Illinois can quickly pivot its legacy downstate energy fleet to be part of the renewable energy economy through a partnership between the State of Illinois, Illinois Power Agency, and the Illinois subsidiaries of Vistra Energy and utility companies. Under the transformation plan, the State will spur the rapid development and deployment of more than 300 megawatts (MW) of new utility-scale solar plants and approximately 150 MW of new energy storage facilities across central and southern Illinois.

The Illinois Coal to Solar and Energy Storage Act establishes a reasonable, affordable, and achievable transition plan for downstate generation that works within pre-established rate-caps:

NEW UTILITY-SCALE RENEWABLE ENERGY INFRASTRUCTURE BUILDS ON PREVIOUS EFFORTS

The Act builds on previous legislative efforts to encourage renewable energy assets across Illinois and calls for the creation of utility-scale solar and energy storage. Today, Illinois only has 40 MW of large-scale solar facilities and 130 MW of energy storage. This plan diversifies Illinois’ renewable portfolio and Vistra is one of the most experienced developers of utility-scale solar and energy storage facilities in the nation.

Facilitates An Investment of Over $450 Million In New Utility-Scale Renewable Energy Assets:

To ensure the rapid deployment of utility-scale renewable energy infrastructure, the Illinois Power Agency (IPA) will award 15-year contracts to existing plant owners to provide an aggregate amount of 400,000 to 600,000 Renewable Energy Credits (RECs) per year, priced at $35 per REC. Vistra will be solely responsible for the initial capital investment needed to develop and build the energy infrastructure required under the plan.

Responsibly Maintain Existing Energy Assets Through 2025:

For a variety of longstanding factors, between 2015 and 2022 approximately 4,700 MW of electricity generation capacity – enough power for 2.3 million homes – has closed or will close in Illinois MISO Zone 4 market. The Act provides a mechanism, tied to market prices for capacity, to provide transition assistance of no more than $92.5 million/year in total, and very likely less, to keep up to 2,200 MW of electric generation capacity online through 2025.

After 2025, market conditions and other policy decisions will determine the future of the remaining legacy coal-fueled plants, but this assistance period gives union energy workers and their families, local communities, vendors, and suppliers time to prepare and transition, while helping ensure there is sufficient generation capacity to meet the downstate MISO Zone 4 needs while more renewable generation is planned and built.

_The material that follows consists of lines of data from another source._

Si -0.202 -10.466 6.493
N 4.819 -8.764 6.529
N 7.578 -8.736 6.538
Si 1.594 -8.108 6.503
Si 9.178 -8.088 6.532
Si -1.451 -7.694 6.535
Si 6.196 -7.713 6.526
N 9.012 -6.364 6.506
N 5.176 -4.613 6.521
Si 3.586 -3.932 6.534
N 1.02 -2.166 6.546
N 3.815 -2.223 6.54
Si 5.409 -1.549 6.539
N 8.62 -15.374 6.551
N 8.962 -11.064 6.605
Si 7.36 -10.442 6.565
N 1.429 -6.384 6.648
Si 2.442 -1.183 6.553
Si -2.407 1.166 7.941
N -1.012 2.203 7.948
Si 5.181 -12.012 7.989
N 3.797 -10.979 7.971
N 6.562 -10.964 8.007
Si 3.998 -9.262 7.974
N 2.408 -8.57 7.975
N -1.435 -6.764 7.992
N 6.165 -6.778 7.98
Si 6.004 -5.057 7.975
Si -1.597 -5.032 8.013
N 0.005 -4.387 8.029
N 2.78 -4.397 7.997
N 7.597 -4.396 7.972
Si 0.207 -2.67 7.993
Si 7.808 -2.688 7.994
N -1.376 -1.965 7.979
N 6.228 -1.986 7.998
N 2.406 -0.213 7.989
Si 2.205 1.51 7.976
Si 1.388 -5.425 8.06
N -0.001 -8.761 9.392
N 4.807 -8.757 9.422
Si 1.595 -8.102 9.43
Si -1.383 -7.725 9.43
Si 6.2 -7.725 9.428
N 5.168 -4.593 9.416
Si 3.586 -3.893 9.439
N 1.009 -2.169 9.444
N 3.799 -2.182 9.448
Si -2.209 -1.514 9.43
Si 5.394 -1.515 9.441
Si 2.413 -1.153 9.444
N -2.375 0.208 9.373
N 5.225 0.209 9.443
N 1.37 1.968 9.421
Si -0.206 2.685 9.405
N -2.777 4.406 9.436
Si 7.38 -10.472 9.457
N 7.589 -8.756 9.461
N 1.422 -6.382 9.486
N -2.437 -4.604 9.464
N 7.605 -4.384 10.85
Si -2.407 1.159 10.802
Si 5.188 -11.998 10.89
N 3.797 -10.98 10.871
N 6.58 -10.957 10.912
Si 4.006 -9.273 10.869
N 2.423 -8.578 10.876
N -1.392 -6.791 10.887
N 6.157 -6.765 10.87
Si 1.382 -5.432 10.922
Si -1.596 -5.067 10.903
Si 6.003 -5.031 10.863
N -0.003 -4.397 10.914
N 2.763 -4.386 10.886
Si 0.198 -2.679 10.892
Si 7.809 -2.668 10.884
N -1.394 -1.987 10.884
N 6.23 -1.955 10.891
N 2.372 -0.199 10.886
Si 2.204 1.52 10.875
N -1.013 2.185 10.852

A periodic cell (N94Si73, charge -2), relaxed in HSE06:
167
Lattice="0 -13.1593 0 11.3963 -6.5797 0 -3.7988 6.5797 11.6104" pbc="T T T"
N 1.265 -6.479 0.505
Si 11.158 -17.114 0.715
N 8.592 -15.333 0.73
Si 5.317 -14.751 0.745
Si 10.011 -14.325 0.72
N 5.199 -13.003 0.737
N 1.342 -11.244 0.708
N 8.982 -11.189 0.732
Si 7.396 -10.492 0.744
N -0.047 -8.829 0.701
N 4.812 -8.766 0.715
N 7.586 -8.775 0.742
Si 1.546 -8.163 0.663
Si 9.175 -8.101 0.725
Si 6.201 -7.729 0.744
N 8.966 -6.383 0.715
N 3.721 -2.247 0.745
N 0.988 -2.142 0.717
Si 2.408 -1.154 0.73
N 5.036 -4.655 0.787
Si 3.332 -4.004 0.864
Si 1.515 -5.272 1.783
Si 4.004 -9.31 2.148
N 2.358 -8.822 2.051
N 0.024 -4.353 2.106
N 10.358 -17.614 2.167
Si 7.785 -15.839 2.18
N 6.201 -15.147 2.187
N 2.382 -13.36 2.177
N 10 -13.369 2.171
Si 5.206 -12.046 2.182
Si 2.213 -11.639 2.164
Si 9.856 -11.637 2.171
N 3.827 -11.022 2.175
N 6.596 -11.004 2.184
N 10.009 -8.532 2.177
N 6.174 -6.781 2.197
Si 8.931 -5.438 2.167
Si 5.942 -5.044 2.217
N 7.564 -4.393 2.167
Si 0.201 -2.649 2.172
Si 2.544 -6.271 3.43
N 8.609 -15.333 3.624
Si 10.027 -14.324 3.616
N 5.276 -12.953 3.641
N 1.373 -11.207 3.622
N 9.004 -11.18 3.621
Si -0.221 -10.527 3.608
Si 7.408 -10.491 3.628
N -0.028 -8.821 3.604
N 4.804 -8.793 3.615
N 7.583 -8.772 3.635
Si 1.609 -8.243 3.558
Si 9.175 -8.099 3.626
Si 6.186 -7.734 3.637
N 8.98 -6.378 3.619
Si 3.562 -3.867 3.613
N 1.018 -2.143 3.616
Si 2.435 -1.133 3.641
Si 5.401 -14.679 3.658
N 5.235 -4.513 3.693
N 3.823 -2.107 3.721
Si 5.211 -12.007 5.076
Si 2.216 -11.628 5.085
N 3.823 -10.996 5.076
N 6.605 -10.982 5.08
Si 4.004 -9.283 5.08
N 2.38 -8.726 5.104
N -1.385 -6.783 5.064
N 6.175 -6.777 5.09
Si 8.98 -5.429 5.062
Si 1.509 -5.319 5.123
Si -1.55 -5.053 5.073
Si 6.012 -5.036 5.108
N 0.022 -4.372 5.1
N 7.62 -4.383 5.107
Si 0.239 -2.666 5.076
Si 7.822 -2.67 5.087
N -1.366 -1.971 5.063
N 6.256 -1.949 5.11
N 2.379 -0.187 5.097
N -1.007 2.152 5.066
N 2.759 -4.115 5.225
N 8.633 -15.323 6.534
N 5.247 -12.928 6.535
N 1.376 -11.195 6.539
N 8.984 -11.193 6.525
Si -0.197 -10.476 6.506
Si 7.402 -10.486 6.532
N 0.007 -8.761 6.514
N 4.814 -8.758 6.529
N 7.597 -8.77 6.531
Si 1.603 -8.086 6.507
Si 9.193 -8.106 6.509
Si -1.362 -7.723 6.524
Si 6.211 -7.731 6.532
N 9.008 -6.386 6.495
N 1.011 -2.126 6.541
Si 2.428 -1.126 6.549
N 1.462 -6.355 6.568
N 5.185 -4.58 6.568
Si 3.622 -3.813 6.61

Shovel-ready Solar and Energy Storage Projects Come Online Between 2022 and 2025:

Since Vistra already owns all of the land and transmission infrastructure at its sites, the renewable energy projects can be quickly built with union labor. Vistra has already taken the steps to design the solar and energy storage facilities and seek approval from grid operators to connect the new renewable energy assets to the grid – a costly process that can take years. These projects are shovel-ready and can begin as soon as 2021.

Coal to Solar and Energy Storage Initiative Charge: These programs will be funded through a new statewide add-on charge to delivery service customers. Collections of the charge not needed for funding of the programs will be refunded to customers.

An Affordable Investment In A Renewable And Emission-Free Future: Over the life of the program it is estimated that a typical residential consumer would pay about $0.27/month for the benefit of providing a reasonable transition to renewable and emissions-free energy assets across Illinois, creating thousands of construction jobs and economic value.

A Decreasing Financial Impact Over Time: It is projected that an average monthly residential user would pay $0.60/month until 2024; drop to $0.43/month for 2025; then $0.21 from 2026-2033; and continue to drop until the end of the program in 2037.

The Illinois Coal to Solar Act of 2019 (HB 5663/SB 3848) has been introduced in the Illinois General Assembly.